Moses prayed: “Show me thy ways, that I may know Thee.” Is that not what each of us needs today? Remember the ways of the Lord. To remember how he is taking care of us in times past is to trust Him for the future. As we awake each day to a new future, we surely must remember the “ways” of the Lord. And this will help us to depend upon the Lord– In our leadership and servanthood of ministry, in our expectancy of the growth of faith and ministry, and in God’s supplying the needs of our families as well as our churches, and in fulfilling the vision and mission of our founders which is now entrusted to us today.
There’s a connection between the ways of God and the path of the believer. The path of the believer is seen throughout the Bible. In the New Testament a good word is, “walk.” We are instructed to walk in the Spirit, as JI Packer said, to “keep in step with the Holy Spirit.” It is the same thing. God’s ways form the path.
Thus, we plead with David to teach us His ways, but also:
We Will Depend Along His Paths
Now. It is important for us to understand the path is small. The path is narrow, Jesus told us, that leads to salvation.
In Wales I used to drive, or attempt to, on well-worn, centuries old sheep paths! A sheep path can’t handle a four-lane highway of automobiles; it is only wide enough for one sojourner to traverse through the shadows of the tall timber wood. Maybe there’s enough for two walkers but rarely is there room for more. In that sense the pathway that David followed a lonely pathway. Though his court was filled with crowds of ambitious lords and ladies, as it were, who would want to be near the king, it was lonely at the top! The pathway of service and leadership and faithfulness is always singular and often lonely. Get on the pathway of the Lord and it is narrower and perhaps lonelier still. Notice that David does not cry out to know God’s ways so that he can walk on his own path, but to know his ways and walk on God’s path. That is what we are called to do: to walk knowing God’s ways on God’s path.

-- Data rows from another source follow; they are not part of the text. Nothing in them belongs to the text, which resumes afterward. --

Neural-network predictions for possibly hypothetical materials.

compound & space group & case & theory & remark & result \\
\hline
LiZn3InS5 (lithium zinc indium sulfide) & I-4, no. 82 & P substituting for S (P_{S}) & an ML model of the study of a defect (r2SCAN+rVV10, against HSE06's band edges, with one trapped carrier's self-interaction removed) & further charges may be stable & mid-gap defect formation energy in the most favourable chemical-potential limit 1.15 eV \\
MgZnO2 (magnesium zinc oxide) & P3m1, no. 156 & Se substituting for Mg (Se_{Mg}) & an ML model of the study of a defect (r2SCAN, against HSE06's band edges, with one trapped carrier's self-interaction removed) & further charges may be stable & mid-gap defect formation energy in the most favourable chemical-potential limit 2.48 eV \\
Al4SnS7 (aluminum tin sulfide) & Pc, no. 7 & Al on the Sn site (Al_{Sn}), at the defect's most favorable μ limit & ML-r2SCAN+rVV10 with HSE06 band edges & further charges may be stable & defect formation enthalpy with the Fermi energy at midgap 1.42 eV \\
CdTeP2 & I-42d, no. 122 & P on the Te site (P_{Te}), at the defect's most favorable μ limit & ML-r2SCAN with HSE06 band edges & further charges may be stable & defect formation enthalpy with the Fermi energy at midgap 0.37 eV \\
Cu2HgGeSeS3 & Cm & Y on Hg's site, in the growth that favours it most & ML-r2SCAN with HSE06 band edges & further charges may be stable & defect formation enthalpy with the Fermi energy at midgap 1.17 eV \\
Ga3AlO6 & P63/mcm & Al vacancy, in the growth that favours it most & ML-r2SCAN with HSE06 band edges & further charges may be stable & defect formation enthalpy with the Fermi energy at midgap 5.15 eV \\
CdSiAs2 & I-42d & Si on As's site, in the growth that favours it most & ML-r2SCAN with HSE06 band edges & further charges may be stable & defect formation enthalpy with the Fermi energy at midgap 0.83 eV \\
Sc2In4S9 (scandium indium sulfide) & P-3c1, no. 165 & Sc on the In site (Sc_{In}), at the defect's most favorable μ limit & ML-r2SCAN with HSE06 band edges & further charges may be stable & defect formation enthalpy with the Fermi energy at midgap -0.02 eV \\
sillenite Bi12GeO20 & - & interstitial N atom (N_{i}) & an ML model of the study of a defect (r2SCAN, against HSE06's band edges, with one trapped carrier's self-interaction removed) & further charges may be stable & mid-gap defect formation energy in the most favourable chemical-potential limit 4.31 eV \\
Ga2Al4O9 (gallium aluminum oxide) & P-3c1, no. 165 & interstitial H atom (H_{i}) & an ML model of the study of a defect (r2SCAN, against HSE06's band edges, with one trapped carrier's self-interaction removed) & further charges may be stable & mid-gap defect formation energy in the most favourable chemical-potential limit 1.49 eV \\
Sb2O3 & Iba2, no. 45 & interstitial Zr atom (Zr_{i}), at the defect's most favorable μ limit & ML-r2SCAN with HSE06 band edges & further charges may be stable & defect formation enthalpy with the Fermi energy at midgap 4.25 eV \\
pyrochlore Y2Pt2O7 & - & Ti substituting for Y (Ti_{Y}) & an ML model of the study of a defect (r2SCAN, against HSE06's band edges) & further charges may be stable & mid-gap defect formation energy in the most favourable chemical-potential limit 1.58 eV \\
SnGe7Te8 & R3m, no. 160 & interstitial H atom (H_{i}), at the defect's most favorable μ limit & ML-r2SCAN+rVV10 with HSE06 band edges & further charges may be stable & defect formation enthalpy with the Fermi energy at midgap 1.57 eV \\
AgZnInSe3 (silver zinc indium selenide) & Cm, no. 8 & Sr substituting for Ag (Sr_{Ag}), at the defect's most favorable μ limit & ML-r2SCAN+rVV10 with HSE06 band edges & further charges may be stable & defect formation enthalpy with the Fermi energy at midgap 1.45 eV \\
Ba4Sc7HfZr4AsS23 & P1 & Zr vacancy, in the growth that favours it most & ML-r2SCAN+rVV10 with HSE06 band edges & further charges may be stable & defect formation enthalpy with the Fermi energy at midgap 2.28 eV \\
MgSnO3 & R-3 & N on Sn's site & an ML model of the study of a defect (r2SCAN, against HSE06's band edges, with one trapped carrier's self-interaction removed) & further charges may be stable & mid-gap defect formation energy in the most favourable chemical-potential limit 5.68 eV \\
PbSiS3 & C2/m, no. 12 & As substituting for Pb (As_{Pb}), at the defect's most favorable μ limit & ML-r2SCAN+rVV10 with HSE06 band edges & further charges may be stable & defect formation enthalpy with the Fermi energy at midgap 0.80 eV \\
ZnIn2O4 (zinc indium oxide) & Fd-3m, no. 227 & N substituting for In (N_{In}), at the defect's most favorable μ limit & ML-r2SCAN with HSE06 band edges & further charges may be stable & defect formation enthalpy with the Fermi energy at midgap 4.33 eV \\
Cu2Al2Te3S & C2, no. 5 & Si substituting for Al (Si_{Al}), at the defect's most favorable μ limit & ML-r2SCAN+rVV10 with HSE06 band edges & further charges may be stable & defect formation enthalpy with the Fermi energy at midgap 1.25 eV \\
Hf2N2S & P-3m1 & interstitial H, in the growth that favours it most & ML-r2SCAN with HSE06 band edges & further charges may be stable & defect formation enthalpy with the Fermi energy at midgap 1.44 eV \\
HgS (mercury sulfide) & P3_221, no. 154 & Se substituting for S (Se_{S}), at the defect's most favorable μ limit & ML-r2SCAN+rVV10 with HSE06 band edges & further charges may be stable & defect formation enthalpy with the Fermi energy at midgap 0.03 eV \\
GdAlO3 & Pnma & Gd vacancy, in the growth that favours it most & ML-r2SCAN with HSE06 band edges & further charges may be stable & defect formation enthalpy with the Fermi energy at midgap 0.09 eV \\
W7MoSe16 (tungsten molybdenum selenide) & P-6m2, no. 187 & vanadium substituting for W, at the defect's most favorable μ limit & ML-r2SCAN+rVV10 with HSE06 band edges & further charges may be stable & defect formation enthalpy with the Fermi energy at midgap -0.17 eV \\
Hf3TiO8 (hafnium titanium oxide) & P-1, no. 2 & interstitial Se atom (Se_{i}) & an ML model of the study of a defect (r2SCAN, against HSE06's band edges) & further charges may be stable & mid-gap defect formation energy in the most favourable chemical-potential limit 5.13 eV \\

We must always remember this: the via Delarosa, the pathway of the Cross that led to Calvary, is the way of the Lord. It was a solitary and a very narrow pathway but it was indeed God’s pathway. Who could’ve imagined that God’s pathway would look like that? We would imagine God’s pathway to be broader and overlaid with gold! But no! God’s path is narrow; winding through the old city of Jerusalem and then out of the city to the trash heap hills, to Golgotha. There is the pathway of God. The end of the line is always the cross. The end of the line for us is always the place where our path ends and God’s begins; and that place is always the cross. Yet, the symbol of shame became the sign of salvation when God’s path and God’s ways came together.
And so we go forward, depending on the Lord, and saying,
“Make me to know your ways, O Lord; teach me your paths.”